| TASK DETAILS |
Using the essay introduction on China and sustainability, answer these questions:
1. What size is the population estimated to reach by 2050?
2. Which international organization is named as having helped to facilitate global efforts for sustainability?
3. What is the Kyoto Protocol?

| PAGE EXTRACT |

_ _ _ _ _

As we move further into the twenty-first century, new questions about the future of the world arise. The population, which is estimated to reach 9 billion by 2050 (Turkey), continues to increase in size, and concerns about scarce resources become ever greater, particularly in terms of the growing effect that such a large population has on the world. In order to address this issue, many countries have begun promoting sustainability and green sector markets, and international organizations like the United Nations has helped to facilitate global efforts for sustainability. The focus on discussions of sustainability is often connected to greenhouse gas emissions as well as renewable resources, green energy, and developing the capacity through adequate technology and financing to support these efforts. In this regard, China is one of the leaders in sustainability. Having been one of the first countries to sign on to the Kyoto Protocol, an international agreement regarding emissions, China is now one of the leaders in sustainable growth. China puts a huge amount of political pressure on the international community toward creating a sustainable future, as well as devotes an increasingly large amount of resources toward sustainable development within their country. This essay seeks to analyze China’s commitment to the Kyoto Protocol, as well as their green sector markets and the strength of their financial commitment towards sustainable growth, as well as how this may effect China’s future development.

_ _ _ _ _

| SUPPLIED ENTRIES |
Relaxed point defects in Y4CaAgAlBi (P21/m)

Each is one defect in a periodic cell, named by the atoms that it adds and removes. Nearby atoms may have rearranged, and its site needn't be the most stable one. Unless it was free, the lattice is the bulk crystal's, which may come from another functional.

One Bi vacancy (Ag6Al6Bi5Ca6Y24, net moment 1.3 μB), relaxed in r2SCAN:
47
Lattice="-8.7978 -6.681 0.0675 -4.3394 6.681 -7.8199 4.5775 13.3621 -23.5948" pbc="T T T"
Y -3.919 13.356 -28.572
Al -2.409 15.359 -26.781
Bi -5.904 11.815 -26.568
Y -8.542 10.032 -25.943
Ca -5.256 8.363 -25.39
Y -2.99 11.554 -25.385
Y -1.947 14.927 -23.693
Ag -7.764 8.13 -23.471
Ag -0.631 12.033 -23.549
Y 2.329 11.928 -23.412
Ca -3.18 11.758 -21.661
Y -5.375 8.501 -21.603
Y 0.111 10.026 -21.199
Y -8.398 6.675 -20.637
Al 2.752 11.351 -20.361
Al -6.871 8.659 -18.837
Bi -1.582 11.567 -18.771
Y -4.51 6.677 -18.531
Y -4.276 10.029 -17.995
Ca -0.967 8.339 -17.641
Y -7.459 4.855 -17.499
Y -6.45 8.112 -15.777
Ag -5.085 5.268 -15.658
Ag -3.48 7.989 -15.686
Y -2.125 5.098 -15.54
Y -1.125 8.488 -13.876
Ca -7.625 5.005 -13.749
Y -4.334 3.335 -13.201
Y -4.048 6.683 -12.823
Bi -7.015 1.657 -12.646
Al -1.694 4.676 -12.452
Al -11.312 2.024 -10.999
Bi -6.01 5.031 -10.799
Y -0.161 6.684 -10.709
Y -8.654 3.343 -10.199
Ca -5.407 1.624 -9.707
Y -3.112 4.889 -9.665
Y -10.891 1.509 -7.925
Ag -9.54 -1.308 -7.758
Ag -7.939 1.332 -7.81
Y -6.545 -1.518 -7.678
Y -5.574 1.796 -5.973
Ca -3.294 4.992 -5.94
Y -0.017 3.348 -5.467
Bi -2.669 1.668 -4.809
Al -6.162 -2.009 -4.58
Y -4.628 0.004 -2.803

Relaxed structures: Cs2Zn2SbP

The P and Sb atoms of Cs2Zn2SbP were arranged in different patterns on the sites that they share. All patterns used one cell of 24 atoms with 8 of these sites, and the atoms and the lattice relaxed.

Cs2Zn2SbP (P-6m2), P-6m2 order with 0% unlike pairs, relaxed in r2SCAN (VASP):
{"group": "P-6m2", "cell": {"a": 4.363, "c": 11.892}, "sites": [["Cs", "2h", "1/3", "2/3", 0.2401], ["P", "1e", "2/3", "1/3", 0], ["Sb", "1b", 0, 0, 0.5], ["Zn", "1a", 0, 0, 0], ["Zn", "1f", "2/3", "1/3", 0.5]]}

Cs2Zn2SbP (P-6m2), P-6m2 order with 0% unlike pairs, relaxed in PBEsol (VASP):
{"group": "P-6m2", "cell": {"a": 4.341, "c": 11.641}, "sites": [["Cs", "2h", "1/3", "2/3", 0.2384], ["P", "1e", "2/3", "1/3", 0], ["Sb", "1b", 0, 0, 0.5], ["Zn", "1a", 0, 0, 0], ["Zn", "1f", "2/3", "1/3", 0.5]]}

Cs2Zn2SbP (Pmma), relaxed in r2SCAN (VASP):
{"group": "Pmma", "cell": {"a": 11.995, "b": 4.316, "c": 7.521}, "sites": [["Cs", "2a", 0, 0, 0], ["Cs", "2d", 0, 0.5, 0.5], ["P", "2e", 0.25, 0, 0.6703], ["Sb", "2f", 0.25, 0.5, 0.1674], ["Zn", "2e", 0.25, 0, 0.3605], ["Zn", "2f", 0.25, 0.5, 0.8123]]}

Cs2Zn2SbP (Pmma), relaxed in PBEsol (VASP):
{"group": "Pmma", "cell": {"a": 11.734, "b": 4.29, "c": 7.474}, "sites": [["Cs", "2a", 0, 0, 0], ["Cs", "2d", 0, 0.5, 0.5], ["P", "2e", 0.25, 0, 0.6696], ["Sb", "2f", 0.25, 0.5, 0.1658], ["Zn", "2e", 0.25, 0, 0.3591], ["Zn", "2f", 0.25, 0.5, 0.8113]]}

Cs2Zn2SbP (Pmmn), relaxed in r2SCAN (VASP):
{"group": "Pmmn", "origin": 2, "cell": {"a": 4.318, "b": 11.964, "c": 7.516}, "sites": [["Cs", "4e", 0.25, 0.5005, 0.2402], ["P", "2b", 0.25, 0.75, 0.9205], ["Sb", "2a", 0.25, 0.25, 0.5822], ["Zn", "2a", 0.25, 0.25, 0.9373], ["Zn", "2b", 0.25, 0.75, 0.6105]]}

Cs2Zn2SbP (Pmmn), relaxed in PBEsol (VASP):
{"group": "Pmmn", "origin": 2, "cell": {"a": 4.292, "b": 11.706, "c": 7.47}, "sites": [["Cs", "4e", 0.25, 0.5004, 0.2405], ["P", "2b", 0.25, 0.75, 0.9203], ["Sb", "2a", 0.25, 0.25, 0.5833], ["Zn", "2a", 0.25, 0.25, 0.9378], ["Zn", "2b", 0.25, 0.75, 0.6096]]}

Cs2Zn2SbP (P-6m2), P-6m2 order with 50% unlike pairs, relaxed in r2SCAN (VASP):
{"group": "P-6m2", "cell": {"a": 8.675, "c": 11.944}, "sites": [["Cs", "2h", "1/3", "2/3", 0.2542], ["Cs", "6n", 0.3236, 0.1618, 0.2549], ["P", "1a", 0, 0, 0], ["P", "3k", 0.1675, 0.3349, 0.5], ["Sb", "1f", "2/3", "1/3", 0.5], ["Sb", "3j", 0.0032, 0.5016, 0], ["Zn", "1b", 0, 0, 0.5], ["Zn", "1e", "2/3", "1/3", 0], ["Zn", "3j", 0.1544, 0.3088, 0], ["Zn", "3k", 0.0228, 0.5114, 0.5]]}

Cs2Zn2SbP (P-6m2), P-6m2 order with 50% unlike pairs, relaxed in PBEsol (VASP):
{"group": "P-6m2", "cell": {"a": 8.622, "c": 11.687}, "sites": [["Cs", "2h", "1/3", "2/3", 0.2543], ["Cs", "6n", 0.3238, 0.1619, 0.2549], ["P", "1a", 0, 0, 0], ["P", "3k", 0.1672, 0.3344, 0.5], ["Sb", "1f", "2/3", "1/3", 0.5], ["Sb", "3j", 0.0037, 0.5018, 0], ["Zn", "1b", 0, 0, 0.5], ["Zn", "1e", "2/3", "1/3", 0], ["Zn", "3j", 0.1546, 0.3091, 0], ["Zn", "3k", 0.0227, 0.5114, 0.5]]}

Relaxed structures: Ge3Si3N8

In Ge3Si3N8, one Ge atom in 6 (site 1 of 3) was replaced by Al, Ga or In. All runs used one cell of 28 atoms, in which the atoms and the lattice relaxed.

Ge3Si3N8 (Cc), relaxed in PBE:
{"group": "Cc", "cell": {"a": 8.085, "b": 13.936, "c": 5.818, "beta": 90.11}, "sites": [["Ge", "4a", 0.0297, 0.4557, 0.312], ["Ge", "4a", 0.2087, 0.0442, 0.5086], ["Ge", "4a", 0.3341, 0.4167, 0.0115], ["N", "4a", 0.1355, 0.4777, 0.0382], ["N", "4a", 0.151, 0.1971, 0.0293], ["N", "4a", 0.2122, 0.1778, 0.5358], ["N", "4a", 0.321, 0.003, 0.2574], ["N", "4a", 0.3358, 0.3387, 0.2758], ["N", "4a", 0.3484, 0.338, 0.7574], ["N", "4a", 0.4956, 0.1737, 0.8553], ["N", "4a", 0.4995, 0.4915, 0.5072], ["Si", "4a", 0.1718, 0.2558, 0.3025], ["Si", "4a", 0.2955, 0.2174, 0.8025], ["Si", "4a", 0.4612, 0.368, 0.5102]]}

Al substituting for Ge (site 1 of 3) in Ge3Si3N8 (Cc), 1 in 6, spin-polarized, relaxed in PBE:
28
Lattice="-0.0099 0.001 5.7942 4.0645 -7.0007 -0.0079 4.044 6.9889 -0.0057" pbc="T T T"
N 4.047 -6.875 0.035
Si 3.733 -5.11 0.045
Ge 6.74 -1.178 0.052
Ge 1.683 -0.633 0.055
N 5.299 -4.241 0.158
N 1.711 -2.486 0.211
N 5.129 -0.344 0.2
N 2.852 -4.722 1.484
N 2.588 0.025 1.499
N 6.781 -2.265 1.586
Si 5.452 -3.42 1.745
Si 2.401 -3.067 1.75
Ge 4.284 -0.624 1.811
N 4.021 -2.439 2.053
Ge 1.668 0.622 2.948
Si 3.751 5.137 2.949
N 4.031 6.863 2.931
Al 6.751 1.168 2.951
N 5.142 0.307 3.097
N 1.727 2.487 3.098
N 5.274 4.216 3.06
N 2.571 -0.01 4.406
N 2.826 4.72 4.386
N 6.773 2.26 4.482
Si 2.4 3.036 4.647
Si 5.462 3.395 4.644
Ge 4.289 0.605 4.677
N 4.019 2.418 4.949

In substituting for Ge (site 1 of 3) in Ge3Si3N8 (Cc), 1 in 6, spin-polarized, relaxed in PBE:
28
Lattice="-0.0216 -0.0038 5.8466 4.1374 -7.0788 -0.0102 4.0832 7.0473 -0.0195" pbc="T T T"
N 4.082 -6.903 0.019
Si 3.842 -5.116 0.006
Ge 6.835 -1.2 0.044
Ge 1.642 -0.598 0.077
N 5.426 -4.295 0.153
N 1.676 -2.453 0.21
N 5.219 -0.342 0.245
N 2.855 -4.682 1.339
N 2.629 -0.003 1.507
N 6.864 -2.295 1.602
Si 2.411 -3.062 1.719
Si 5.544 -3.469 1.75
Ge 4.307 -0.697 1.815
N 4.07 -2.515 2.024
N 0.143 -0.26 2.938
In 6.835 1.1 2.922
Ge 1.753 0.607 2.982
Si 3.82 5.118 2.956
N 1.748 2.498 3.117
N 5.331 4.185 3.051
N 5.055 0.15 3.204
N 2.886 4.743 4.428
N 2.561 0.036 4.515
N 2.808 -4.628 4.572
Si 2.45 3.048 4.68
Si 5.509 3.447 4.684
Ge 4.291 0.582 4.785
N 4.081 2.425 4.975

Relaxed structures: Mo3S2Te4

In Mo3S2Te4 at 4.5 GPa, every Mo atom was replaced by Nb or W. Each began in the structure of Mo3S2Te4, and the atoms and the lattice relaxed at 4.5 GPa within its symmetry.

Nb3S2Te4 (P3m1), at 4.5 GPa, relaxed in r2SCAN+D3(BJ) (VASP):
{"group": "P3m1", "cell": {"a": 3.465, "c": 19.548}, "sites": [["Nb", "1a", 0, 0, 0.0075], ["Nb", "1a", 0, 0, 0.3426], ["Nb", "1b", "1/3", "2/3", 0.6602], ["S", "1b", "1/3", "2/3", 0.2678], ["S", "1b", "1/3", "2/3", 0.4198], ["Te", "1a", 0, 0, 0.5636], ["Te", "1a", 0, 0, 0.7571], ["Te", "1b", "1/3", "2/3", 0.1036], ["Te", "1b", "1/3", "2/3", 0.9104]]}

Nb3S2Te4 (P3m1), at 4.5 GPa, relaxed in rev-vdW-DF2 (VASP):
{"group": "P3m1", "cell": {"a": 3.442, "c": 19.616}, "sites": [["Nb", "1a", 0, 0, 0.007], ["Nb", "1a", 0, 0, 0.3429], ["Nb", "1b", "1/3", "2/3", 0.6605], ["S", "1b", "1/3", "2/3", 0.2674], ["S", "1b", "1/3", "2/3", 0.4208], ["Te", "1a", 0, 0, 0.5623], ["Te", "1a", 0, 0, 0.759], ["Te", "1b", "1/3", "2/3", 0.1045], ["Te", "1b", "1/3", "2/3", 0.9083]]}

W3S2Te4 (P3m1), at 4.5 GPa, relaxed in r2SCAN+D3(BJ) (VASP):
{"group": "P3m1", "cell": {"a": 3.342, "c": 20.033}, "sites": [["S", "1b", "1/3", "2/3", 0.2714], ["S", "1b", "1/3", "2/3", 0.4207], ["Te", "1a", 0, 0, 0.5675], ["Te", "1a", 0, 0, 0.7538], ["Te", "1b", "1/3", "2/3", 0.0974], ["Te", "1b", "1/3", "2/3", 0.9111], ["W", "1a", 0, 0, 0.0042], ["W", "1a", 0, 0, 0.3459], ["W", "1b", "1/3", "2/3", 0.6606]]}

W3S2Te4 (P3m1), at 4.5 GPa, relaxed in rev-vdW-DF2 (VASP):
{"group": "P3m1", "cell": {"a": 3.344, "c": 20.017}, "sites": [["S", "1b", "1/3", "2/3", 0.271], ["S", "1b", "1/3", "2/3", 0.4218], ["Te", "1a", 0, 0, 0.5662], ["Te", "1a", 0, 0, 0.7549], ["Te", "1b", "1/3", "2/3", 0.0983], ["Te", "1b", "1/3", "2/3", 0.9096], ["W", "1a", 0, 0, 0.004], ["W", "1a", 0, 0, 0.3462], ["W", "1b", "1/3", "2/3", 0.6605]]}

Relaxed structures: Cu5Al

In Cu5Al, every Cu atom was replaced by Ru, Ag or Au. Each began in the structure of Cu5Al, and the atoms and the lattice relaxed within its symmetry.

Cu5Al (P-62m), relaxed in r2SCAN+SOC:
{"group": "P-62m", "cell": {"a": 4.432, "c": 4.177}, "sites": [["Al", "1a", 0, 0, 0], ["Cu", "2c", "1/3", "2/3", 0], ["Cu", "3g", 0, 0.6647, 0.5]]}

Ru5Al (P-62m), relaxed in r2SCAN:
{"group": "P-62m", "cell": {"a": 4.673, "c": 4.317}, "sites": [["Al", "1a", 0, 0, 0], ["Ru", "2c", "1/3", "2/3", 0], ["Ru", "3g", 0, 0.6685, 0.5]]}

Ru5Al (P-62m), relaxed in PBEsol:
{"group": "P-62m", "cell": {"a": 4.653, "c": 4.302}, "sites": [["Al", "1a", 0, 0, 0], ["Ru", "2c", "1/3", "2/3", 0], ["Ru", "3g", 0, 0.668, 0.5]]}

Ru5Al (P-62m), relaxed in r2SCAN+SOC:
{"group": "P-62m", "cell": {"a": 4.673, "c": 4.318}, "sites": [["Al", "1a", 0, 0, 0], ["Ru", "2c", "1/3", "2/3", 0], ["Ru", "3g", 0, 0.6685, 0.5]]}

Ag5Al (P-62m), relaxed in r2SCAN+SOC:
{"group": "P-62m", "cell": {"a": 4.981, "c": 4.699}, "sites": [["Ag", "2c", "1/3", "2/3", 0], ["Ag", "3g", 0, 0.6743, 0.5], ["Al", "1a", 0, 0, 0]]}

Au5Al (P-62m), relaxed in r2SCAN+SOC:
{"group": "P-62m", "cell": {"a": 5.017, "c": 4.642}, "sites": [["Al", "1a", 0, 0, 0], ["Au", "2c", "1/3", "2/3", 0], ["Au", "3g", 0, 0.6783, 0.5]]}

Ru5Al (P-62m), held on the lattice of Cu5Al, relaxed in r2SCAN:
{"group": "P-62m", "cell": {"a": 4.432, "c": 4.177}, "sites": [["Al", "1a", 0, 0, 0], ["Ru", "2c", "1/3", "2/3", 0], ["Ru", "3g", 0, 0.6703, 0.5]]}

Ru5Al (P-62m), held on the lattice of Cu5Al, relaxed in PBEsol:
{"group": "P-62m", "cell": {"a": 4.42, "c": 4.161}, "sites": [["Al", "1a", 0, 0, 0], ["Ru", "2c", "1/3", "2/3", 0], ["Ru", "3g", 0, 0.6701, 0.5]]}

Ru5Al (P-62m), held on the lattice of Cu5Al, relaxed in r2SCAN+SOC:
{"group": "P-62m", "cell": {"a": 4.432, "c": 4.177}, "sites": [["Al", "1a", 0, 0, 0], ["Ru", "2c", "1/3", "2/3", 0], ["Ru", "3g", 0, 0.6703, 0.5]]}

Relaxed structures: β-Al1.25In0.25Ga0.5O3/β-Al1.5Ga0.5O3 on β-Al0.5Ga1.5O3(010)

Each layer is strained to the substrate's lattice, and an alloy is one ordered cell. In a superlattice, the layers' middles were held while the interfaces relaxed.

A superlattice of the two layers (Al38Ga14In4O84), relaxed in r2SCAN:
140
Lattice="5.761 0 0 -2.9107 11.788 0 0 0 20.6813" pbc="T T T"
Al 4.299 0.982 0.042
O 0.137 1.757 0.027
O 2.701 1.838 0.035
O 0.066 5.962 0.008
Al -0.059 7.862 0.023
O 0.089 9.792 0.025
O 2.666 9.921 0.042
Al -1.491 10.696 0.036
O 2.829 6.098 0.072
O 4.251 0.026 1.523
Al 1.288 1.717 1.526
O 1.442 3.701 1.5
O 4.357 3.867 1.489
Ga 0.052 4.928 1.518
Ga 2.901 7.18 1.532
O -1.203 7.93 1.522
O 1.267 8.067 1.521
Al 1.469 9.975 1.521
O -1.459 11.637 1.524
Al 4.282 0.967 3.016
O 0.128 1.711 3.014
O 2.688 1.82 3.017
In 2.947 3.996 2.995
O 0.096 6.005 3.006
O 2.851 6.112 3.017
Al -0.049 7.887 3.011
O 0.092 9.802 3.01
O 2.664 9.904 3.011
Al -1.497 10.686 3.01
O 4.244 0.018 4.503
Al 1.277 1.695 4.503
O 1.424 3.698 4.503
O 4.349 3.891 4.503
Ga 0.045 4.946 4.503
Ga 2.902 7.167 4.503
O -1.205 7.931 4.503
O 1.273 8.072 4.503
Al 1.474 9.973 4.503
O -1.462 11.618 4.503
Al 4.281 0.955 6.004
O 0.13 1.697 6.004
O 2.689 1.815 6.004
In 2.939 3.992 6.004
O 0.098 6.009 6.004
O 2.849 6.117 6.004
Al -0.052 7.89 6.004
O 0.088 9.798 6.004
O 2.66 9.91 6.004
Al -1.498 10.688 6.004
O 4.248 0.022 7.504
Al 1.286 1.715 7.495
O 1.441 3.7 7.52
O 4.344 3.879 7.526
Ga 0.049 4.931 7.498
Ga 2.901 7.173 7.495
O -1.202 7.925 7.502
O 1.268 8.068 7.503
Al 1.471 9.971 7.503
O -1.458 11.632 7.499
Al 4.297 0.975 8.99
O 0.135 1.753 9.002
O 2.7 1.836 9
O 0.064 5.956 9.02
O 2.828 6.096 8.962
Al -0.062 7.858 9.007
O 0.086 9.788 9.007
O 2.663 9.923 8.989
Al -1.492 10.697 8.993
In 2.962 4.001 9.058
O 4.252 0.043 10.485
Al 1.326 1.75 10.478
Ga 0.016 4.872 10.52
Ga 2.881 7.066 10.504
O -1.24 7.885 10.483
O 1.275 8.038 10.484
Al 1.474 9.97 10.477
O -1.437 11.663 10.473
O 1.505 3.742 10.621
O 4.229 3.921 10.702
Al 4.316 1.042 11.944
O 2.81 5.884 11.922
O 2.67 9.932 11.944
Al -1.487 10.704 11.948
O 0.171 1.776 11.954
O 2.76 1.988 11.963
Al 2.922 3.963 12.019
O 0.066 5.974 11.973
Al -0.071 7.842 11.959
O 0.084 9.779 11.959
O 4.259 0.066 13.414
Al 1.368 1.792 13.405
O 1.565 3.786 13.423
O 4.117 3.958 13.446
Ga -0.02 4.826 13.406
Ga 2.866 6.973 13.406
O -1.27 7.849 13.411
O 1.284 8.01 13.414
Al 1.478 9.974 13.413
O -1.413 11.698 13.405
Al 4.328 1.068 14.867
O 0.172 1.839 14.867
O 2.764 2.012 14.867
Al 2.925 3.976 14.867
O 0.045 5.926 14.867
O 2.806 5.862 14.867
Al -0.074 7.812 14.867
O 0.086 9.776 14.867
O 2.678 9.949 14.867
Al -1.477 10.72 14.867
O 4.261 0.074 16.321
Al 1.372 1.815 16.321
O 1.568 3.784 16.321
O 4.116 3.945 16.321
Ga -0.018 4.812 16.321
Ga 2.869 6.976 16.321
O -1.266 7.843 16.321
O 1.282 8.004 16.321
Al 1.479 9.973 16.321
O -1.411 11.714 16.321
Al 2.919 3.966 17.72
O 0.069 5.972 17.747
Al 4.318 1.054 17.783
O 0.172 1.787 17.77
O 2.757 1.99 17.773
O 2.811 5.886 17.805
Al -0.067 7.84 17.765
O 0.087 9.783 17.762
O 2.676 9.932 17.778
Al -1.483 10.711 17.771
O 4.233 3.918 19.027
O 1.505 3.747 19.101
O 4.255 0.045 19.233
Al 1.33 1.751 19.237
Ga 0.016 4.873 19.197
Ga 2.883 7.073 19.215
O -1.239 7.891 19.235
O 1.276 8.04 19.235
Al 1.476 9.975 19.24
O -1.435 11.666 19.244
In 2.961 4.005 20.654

_ _ _ _ _

| RESPONSE |
1. 9 billion
2. The United Nations
3. An international agreement regarding emissions